Pound to Rand Exchange Rate Hits 20.02 as Commodity-Linked Currencies Feel the Heat
The rand exchange rate complex has fallen against the euro, dollar and pound sterling following the emergence of fresh Chinese concerns.
As we have said recently, China remains the engine for movements in the South African rand and fellow commodity-linked currencies such as the Mexican peso and Australian dollar.
The outlook suggests more of the same, leading us to retain a bearish view on ZAR.
The 10% drop in the Chinese equity market over the past two days, reflecting growing concern over the economy, has started to spill into global markets.
“Rising risk aversion has hit commodities, with the coal price notably falling to a 12-year low and risks spilling into high-yield currencies such as the rand,” says John Cairns at Rand Merchant Bank in Johannesburg.

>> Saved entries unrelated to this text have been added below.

Simulation summary

At the r²SCAN+rVV10 level, O4Sn2Ti [No. 164] shows a formation enthalpy of -1.88 eV/atom.
At the AM05 level, In4As2PSb [I-4] shows a V/N of 29.2 Å^3/atom.
According to DSH, Br2CaCd [No. 166] has a calculated band-gap energy of 2.88 eV.
At the rSCAN level, Ga2LaNiRh [No. 119] (in the unit cell of SrRhNiGa2) shows a DOS within ~0.2 eV of EF of 0.642 states/eV per atom.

DFT results

In the lab, SnO2 (P42/mnm) shows a volume of 11.92 Å³/atom (diffraction). According to LAK, tin dioxide in P6_422, #181 has a V/N of 23.2 Å^3/atom.

According to PET-MAD-S 1.6 (machine-learned potential), AlGaP2 in P3m1 (-2% biaxial strain in the (0001) plane) has a V/N of 19.8 Å^3/atom.

At the MACE-MPA-0 (machine-learned potential) level, MnCoSSe in P-6m2, #187 shows a V/N of 15.9 Å^3/atom.

According to PBEsol, Sc2InGaO6 in R3, #146 has a V/N of 11.4 Å^3/atom.

At the r2SCAN level, Ba2TiSnO6 in P4/mmm shows a V/N of 13.5 Å^3/atom.

As measured, MoIr (Pmma) has a volume of 14.64 Å³/atom (diffraction). At the r2SCAN level, MoIr in R-3m shows a V/N of 14.8 Å^3/atom.

According to PBEsol, CoNi3Si4 in R3, #146 (+2% uniaxial strain along [0001]) has a V/N of 11.0 Å^3/atom.

Experiment gives unstrained GeF2 (P212121) a volume of 16.73 Å³/atom (diffraction). At the rev-vdW-DF2 level, germanium difluoride in P2_12_12_1, #19 (-4.5% biaxial strain in the (100) plane) shows a V/N of 15.7 Å^3/atom.

According to rev-vdW-DF2, Ge2Si9C in P3m1, #156 has a V/N of 19.3 Å^3/atom.

According to LDA, PZT 50/50 in Pmm2, #25 (+2.4% biaxial strain in the (010) plane) has a V/N of 13.6 Å^3/atom.

According to GFN1-xTB (tight binding), Al3PAs2 in Imm2, #44 (at 3 GPa) has a V/N of 20.7 Å^3/atom.

At the MACE-MPA-0 (machine-learned potential) level, MgSnGe2Sb4 in Cm (+1.5% uniaxial strain along [010]) shows a V/N of 26.8 Å^3/atom.

At the PBEsol level, CsRbSn2I6 in P4/mmm, #123 shows a V/N of 46.6 Å^3/atom.

At the vdW-DF-C09 level, Hf5AlSiC3 in R3m, #160 shows a V/N of 15.2 Å^3/atom.

At the PBE level, PbRuO2S in P4/mmm shows a V/N of 15.5 Å^3/atom.

At the PBEsol level, HfCrFe2 in P4/mmm shows a V/N of 12.7 Å^3/atom.

At the PBE level, HfZrMo4N6 in P3m1, #156 (-0.8% biaxial strain in the (0001) plane) shows a V/N of 10.6 Å^3/atom.

Experimentally, SnPbO3 (Fd-3m) has a volume of 15.39 Å³/atom (diffraction). At the CHGNet 0.3.0 (machine-learned potential) level, SnPbO3 in Amm2, #38 shows a V/N of 14.3 Å^3/atom.

According to PBE+D3, In4B4As3Sb5 in Pmm2, #25 has a V/N of 24.1 Å^3/atom.

Experimentally, CuInO2 (R-3m) at ambient pressure has a volume of 13.60 Å³/atom (diffraction). According to PBE, copper indium oxide in P4mm, #99 (at 8 GPa) has a V/N of 11.5 Å^3/atom.

At the rSCAN level, HgMgSeTe in R3m, #160 shows a V/N of 31.1 Å^3/atom.

At the PBEsol level, HfSn3Se8 in Pm-3m (at 2 GPa) shows a V/N of 24.1 Å^3/atom.

At the r2SCAN level, MgTi2O4 in Fd-3m (-0.8% biaxial strain in the (001) plane) shows a V/N of 10.7 Å^3/atom.

According to PBE, ScGa2AlO6 in R3 (R3 order with 54% unlike pairs) has a V/N of 10.2 Å^3/atom.

Experimentally, SiC (P3m1) has a volume of 10.34 Å³/atom (diffraction). According to SevenNet-0 (machine-learned potential), 10H-SiC in P3m1 has a V/N of 10.5 Å^3/atom.

At the SevenNet-l3i5+D3(BJ) (machine-learned potential) level, Y2HfTiO7 in Cm, #8 (-2% biaxial strain in the (010) plane) shows a V/N of 15.4 Å^3/atom.

According to LDA, Zn2GaSc3O8 in Cm has a V/N of 11.4 Å^3/atom.

When SiO2 (C2221) is measured, the volume is 15.08 Å³/atom (diffraction). According to revPBE, orthorhombic tridymite (silica) in C222_1, #20 has a V/N of 16.2 Å^3/atom.

According to PW91, Al2Ga2PSb3 in Amm2, #38 (at 1.5 GPa) has a V/N of 27.3 Å^3/atom.

At the r2SCAN level, GaAlAs2 in Pmc2_1, #26 shows a V/N of 22.8 Å^3/atom.

According to PBEsol, Ga4Br7 in R-3m, #166 has a V/N of 30.1 Å^3/atom.

According to PBE+D3(BJ), TaW3S8 in Pmm2, #25 (at 4 GPa) has a V/N of 16.7 Å^3/atom.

Calculated properties

r²SCAN+rVV10 run on Cmc21 BaMgF4(010) covered by Fd-3m Gd2Ti2O7(110) finished: interfacial work of separation = 0.74 J m-2, shortest distance across the interface = 2.14 Å, dipole-induced potential shift at the interface = -0.68 eV
r²SCAN+rVV10 with HSE06 band edges run on F-43m ZnSe(110)/P63/mmc CaIn2P2(10-10) finished: valence band lineup (film measured from the substrate) = -1.90 eV, conduction band lineup (film measured from the substrate) = -0.70 eV
r²SCAN+rVV10 run on interface between Pt3Sn(111) and IrO2(100) (rutile type) (remark: this method failed its lab check) finished: interfacial work of separation = 2.25 J m-2, adhesion work (no more than twice the surface energy of the metal) = 2.25 J m-2, Young–Dupré contact angle = 71 °
r²SCAN+rVV10 with HSE06 band edges run on Cmc21 Rb2Se3(110)/Pnma SnSe(100) finished: valence band lineup (film measured from the substrate) = -0.50 eV, conduction band lineup (film measured from the substrate) = 0.06 eV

Computed values

Formula, Symmetry, Method, Result
MgCdZnO₃, "P3m1, #156", PBEsol, elastic constant C33 285.1 GPa; elastic constant C44 61.24 GPa
Hf3Nb2C5, R-3m, PBEsol, elastic constant C33 516.9 GPa; elastic constant C44 226.1 GPa; ν (Hill average) 0.203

Within DFT (r2SCAN), TiMn2 (I4/mmm) (no spin) is found to have a compression modulus of 226 GPa.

Cairns cautions that there is no need to panic though, Chinese equities are still well off on their July low and the authorities have again set the yuan central rate largely unchanged from yesterday.
ABN Amro Downgrade Outlook for Commodity-Linked Currencies
The outlook for emerging market countries is however negative – and we see this as having a direct impact on the South African rand.
ABN Amro have told clients in a new currency forecast note that they have downgraded their Asian currency profile by an additional 2-3%.
“Overall, we expect the Singapore dollar, Taiwan dollar and South Korean won to be more vulnerable to a weaker yuan, while the Indian rupee should be less impacted. We have added the Singapore dollar into our high conviction list as we expect a cumulative underperformance against the US dollar of around 8% by the end of 2016,” says Roy Teo, Senior FX Strategist at ABN Amro.
Teo was ranked by Bloomberg as the most accurate forecaster for Asian currencies for several quarters in 2014 and 2015.
This year the performance of emerging market (EM) currencies has gone from bad to worse.
What explains the fall and what happens next?
One factor explaining the weakness is the substantial drop in commodity prices, which has hurt major commodity exporters (CRB has dropped by around 14% year-to-date).
Renewed weakness in oil prices driven by oversupply has weighed on the currencies of oil exporters such as the Russian ruble and the Mexican peso.
Furthermore, the change in FX policy in China has also unnerved EM currencies, especially currencies that export to or compete with China in terms of.
The Mexican peso and South African rand fall in this category.
Interest rate hike expectations in the United States and United Kingdom are forecast to underpin the pound and US dollar – we see the prospect of further gains in USD/ZAR and GBP/ZAR as being highly likely over coming months.
SA Inflation in Focus
Turning to the domestic agenda, headline CPI inflation is expected to have risen from 4.7% y/y to 5.0% in July, while core inflation should have eased from 5.5%.
There is downside risk to target inflation and we would not be surprised by a print below 5.0%.
"Given our view of sluggish underlying pricing pressures, we think there is only one more 25bp hike left in this cycle, to be administered in November of this year. As growth weakens and core inflation slows, the SARB will find it difficult to justify a steeper hiking cycle. Our forecast faces limited upside risk in the near term," says RMB's Cairns.
Without the help of higher interest rates the SA rand will likely struggle, particularly against the British pound and US dollar whom are facing upside pressures in the face of their own interest rate rises.